Specifically, a new int[10]
quite literally just creates a contiguous block of memory that is precisely large enough to hold 10 int
variables, and not a bit more than that. Specifically, each int will cover 32 bits, and those bits can be used to represent precisely 2^32 different things. Think about it: If I give you a panel of 3 light switches, and all you get to do is walk in, flip some switches, and walk back out again, then I walk in and I get to look at what you have been flipping, and that is all the communication channel we ever get, we can pre-arrange for 8 different signals. Why 8? Because that's 2^3
. A bit is like that lightswitch. It's on, or off. There is no other option, and there is no 'unset'. There is no way to represent 'oh, you have not been in the room yet' unless we 'spend' one of our 8 different arrangements on this signal, leaving only 7 left.
Thus, if you want each 'int' to also know 'whether it has been set or not', and for 'not set yet' to be different from any of the valid values, you need an entire new bit, and given that modern CPUs don't like doing work on sub-word units, that one bit is excessively expensive. In either case, you have to program it.
For example:
private int table[];
private int set[];
LinearProbing(int size) {
this.size = size;
this.table = new int[size];
this.set = new int[(size + 31) / 32];
}
boolean isSet(int idx) {
int setIdx = idx / 32;
int bit = idx % 32;
return this.set[setIdx] >>> bit != 0;
}
private void markAsSet(int idx) {
int setIdx = idx / 32;
int bit = idx % 32;
this.set[setIdx] |= (1 << bit);
}
This rather complex piece of machinery 'packs' that additional 'is it set?' bit into a separate array called set
, which we can get away with making 1/32nd the size of the whole thing, as each int contains 32 bits and we just need 1 bit to mark an index slot as 'unset'. Unfortunately, this means we need to do all sorts of 'bit wrangling', and thus we're using the bitwise OR operator (|=
), and bit shifts (<<
and >>
) to isolate the right bit.
This is why, usually, this is not the way, bit wrangling isn't cheap.
It's a much, much better idea to take away exactly one of the 2^32 different values a hash can be. You could choose 0, but you can also choose some arbitrarily chosen value; there is a very minor benefit to picking a large prime number. Let's say 7549.
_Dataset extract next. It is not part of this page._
Computed values

DFT-r2SCAN run on (100)-oriented tetragonal Co2 Se1 Sn1 Ti2 surface (space group P-4m2, no. 115), ISPIN = 1 (remark: may be polar) finished: surface energy = 1.9 J/m²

Now all you need to do is decree a certain algorithm: The practical hash of a value is derived from this formula:
- If the actual hash is 7549 specifically, we say the practical hash is 6961. Yes, that means 6961 will occur more often.
- If the actual hash is anything else, including 6961, the practical hash is identical.
Tada: This algorithm means '7549' is free. No practical hash can ever be 7549. That means we can now use 7549 as marker as meaning 'unset'.
The fact that 6961 is now doubled up is technically not relevant: Any hash bucket system cannot just state that equal hashes means equal objects - after all, there are only 2^32 hashes, so collisions are mathematically impossible to avoid. That's why e.g. java's own HashMap doesn't JUST compare hashes - it also calls .equals
. If you shove 2 different (as in, not .equals
) objects in the same map that so happen to hash to the same value, HashMap is fine with it. Hence, having more conflicts around 6961 is not particularly relevant.
The additional cost associated with the additional chance of collision on 6961 is vastly less than the additional cost associated with keeping track of which buckets have been set or not. After all, assuming good hash distribution, our transformation algorithm that frees up 7549 means 1 in 4 billion items happens to collide twice more likely. That's... an infinitesimal occurrence on top of another infinitesimal, it's not going to matter.
NB: 6961 and 7549 are randomly chosen prime numbers. Prime numbers are merely slightly less likely to collide, it's not crucial that you pick primes here.